Inspired by the Stars: Stephen Ferris

Marcela Delgado, Director of Operations & Strategic Affairs

At the young age of nine, Stephen received a simple telescope from his father. Little did he know that this small gift would lead to a lifelong fascination with astronomy. Elementary, middle and high school came and went, and Stephen got really good at pointing his telescope to the moon. Throughout the years, Stephen has since collected six different scopes which have provided him with endless hours of relaxation and exploration. Fast forward to his time as a University of Arizona student, where he studied Special Education but ended up working as a student preceptor in a Lunar and Planetary Science lab. This lab is where his love for astronomy really took form, and despite only taking one general education astronomy course himself, he learned so much about not just astronomy but how to manage a classroom and students.

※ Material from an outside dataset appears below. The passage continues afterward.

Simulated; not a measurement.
{"formula": "Pr3SbO7", "space_group": "Cmcm", "property": "surface energy and band edges", "of": {"face": "(1 1 0)", "terminations": ["half a plane of O, with O at 0.24 Å beneath it as cut", "half a plane of O, with O at 1.45 Å beneath it as cut"]}, "method": {"name": "r²SCAN on a slab, with HSE06 for the band edges that are marked so", "program": "our DFT code", "known_error": "In our tests on ten faces, ionisation energies were on average 0.4 eV off in HSE06 and 0.8 in r²SCAN, and up to 1.1 and 1.7 too low (MgO), and seven faces' affinities 0.3 and 0.4 eV off on average, and up to 0.9 and 1.2; the surface energy is untested."}, "notes": ["The band edges are the crystal's own, and leave out the face's states in the gap, which either side may hold.", "The cut leaves half of one plane on each side, and a face that ends in a whole plane can have very different values.", "The cut breaks 15.5 Pr–O (2.33 to 2.78 Å) and 1.9 Sb–O (1.98 Å) bonds per nm², for the two new faces together.", "The slab's two sides differ, so its energy and stress are their means, and any pair of numbers is in the order of the terminations.", "The band edges leave out the 4f levels of Pr, which may really lie in the gap and set the ionisation energy or the affinity.", "The slab is bare and stoichiometric. A learned potential (PET-OMat) chose its cut and starting positions, from which r²SCAN relaxed it, with its middle held. A reconstruction may have been missed.", "The values leave out spin–orbit coupling.", "The remaining notes are on the crystal's structure and ground state.", "Pr is calculated as trivalent, with its 4f electrons held in the core, so their moment and levels are left out. Its PAW file is pslibrary's, regenerated with an added f projector that was set by agreement with VASP.", "Pr's filled 4f level can really lie above the anions' bands, and narrow the gap greatly.", "The gap in r²SCAN is usually too narrow, unless a real 4f level lies inside it.", "The ground state's values with spin–orbit coupling are our DFT code's without it, plus the changes that VASP finds in r²SCAN, since our DFT code can't add it with our PAW files that hold 4f electrons in the core."], "caution": "Some of these results are doubtful; see the notes after them.", "structure": {"cell": {"a": 11.05, "b": 7.595, "c": 7.716}, "sites": [["Pr", "4a", 0, 0, 0], ["Pr", "8g", 0.226, 0.2959, 0.25], ["Sb", "4b", 0, 0.5, 0], ["O", "4c", 0, 0.4221, 0.25], ["O", "8g", 0.1314, 0.0219, 0.25], ["O", "16h", 0.125, 0.3158, 0.5346]], "relaxed_in": "r²SCAN", "starting_structure": "a calculated one from the Materials Project", "slab": {"atoms": 66, "thickness_A": 18.8, "surface_cell": {"a": 6.7, "b": 7.72, "gamma": 90.0}}}, "values": {"mean_surface_energy_J_per_m2": 1.11, "ionisation_energy_eV": [5.86, 6.68], "electron_affinity_eV": [2.28, 3.1], "ionisation_energy_hse06_eV": [6.57, 7.36], "electron_affinity_hse06_eV": [2.02, 2.81], "filled_surface_states_above_valence_top_eV": 0.66, "empty_surface_states_below_conduction_bottom_eV": 0.38, "mean_tensile_surface_stress_averaged_over_directions_N_per_m": 1.6, "outer_atoms_move_out_from_slab_middle_A": [{"O": -0.23}, {"O": -0.42}]}, "ground_state": {"method": "r²SCAN", "program": "our DFT code", "energy_above_hull_meV_per_atom": 0, "magnetic_order_without_4f_moments": "none"}, "notes_on_the_results": {"notes": ["The surface stress isn't converged with thickness: a thinner slab gives 1.2 N/m."]}, "run_times": {"this_property": ["The learned potential PET-OMat, first guess at the structure, which DFT may not use (22 atoms): 12 s on 4 vCPUs (AMD EPYC).", "The learned potential PET-OMat, screening and relaxations of candidate slabs, 4 runs (at most 128 atoms): from 2.5 min (1 face) to 18 min (13 faces) on 16 vCPUs, summing to 28 min.", "Our DFT code, r²SCAN single point, 10 runs (cell with vacuum): from 19 s (44 atoms, 9 k-points) to 70 s (110 atoms, 6 k-points) on 16 vCPUs (AMD EPYC), summing to 5.8 min.", "Our DFT code, r²SCAN single point, 5 runs: from 12 s (22 atoms, 36 k-points) to 46 s (44 atoms, 4 k-points, cell with vacuum) on 4 vCPUs (AMD EPYC), summing to 2.0 min.", "Our DFT code, r²SCAN relaxation in a fixed cell, 6 runs (cell with vacuum): from 39 s (44 atoms, 9 k-points, 6 steps) to 2.0 min (110 atoms, 6 k-points, 10 steps) on 16 vCPUs (AMD EPYC), summing to 6.3 min.", "Our DFT code, r²SCAN single point with band energies, 3 runs (cell with vacuum): from 48 s (66 atoms, 9 k-points, bands at 13 k-points) to 3.2 min (110 atoms, 6 k-points, bands at 17 k-points) on 16 vCPUs (AMD EPYC), summing to 5.2 min.", "Our DFT code, r²SCAN single point with band energies (22 atoms, 3×3×3 k-mesh, bands at 1 k-point): 11 s on 4 vCPUs (AMD EPYC).", "Our DFT code, HSE06 single point with band energies (22 atoms, 3×3×3 k-mesh, bands at 2 k-points): 1.8 min on 16 vCPUs (AMD EPYC).", "Our DFT code, HSE06 single point, 3 runs (4 k-points, cell with vacuum): from 9.3 min (44 atoms) to 32 min (66 atoms) on 16 vCPUs (AMD EPYC), summing to 56 min.", "Together these used 28 vCPU-hours.", "These runs were for 3 cuts of its faces together."]}}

Headshot of Stephen Ferris

Today, Stephen credits that experience, along with his SALT Center peer tutoring position over two decades ago, with bringing him out of his shell and laying the foundation for how he contributes as a Senior Coordinator for Academic Intervention Services. This fall marks Stephen’s ten-year anniversary as a full-time SALT Center staff member. Stephen states, “For the last 10 years, both the SALT Center and astronomy have been big parts of my life, and I’ve never lost enthusiasm for the work I do with students who are facing academic challenges.”

These days, you can often find Stephen in the desert outside of town accompanied by his friends from the Tucson Amateur Astronomy Association. His newest undertaking is astrophotography, requiring different equipment and techniques than planetary photography. Astrophotography techniques require long exposure to track the sky precisely, which is something he is getting better at every time.

The recent launch and images returning from the James Webb Space Telescope are particularly fascinating to him because it is a premier spacebased observatory with so many connections to the University of Arizona. He is very excited to watch the potential for this scope unfold over the next few years. On his bucket list, you’ll find visits to observatories in Chile and Australia, both of which have some of the best sites on earth because of the quality of sky in the southern hemisphere.

Photo of Saturn

Photo of Saturn, courtesy of Stephen Ferris

In his office at the new Bartlett Academic Success Center, Stephen’s walls are full of beautiful celestial and terrestrial photographs he has taken himself. He’s added inspiring and thought-provoking quotes to them like, “You can’t choose your own universe, but you can choose your own paradigm” and, “In the universe there are no certainties, just probabilities.” He says that while a lot of his students might not notice the “wall memes,” as he calls them, he still hopes that the messaging will inspire them to persevere and succeed at the University of Arizona and far beyond.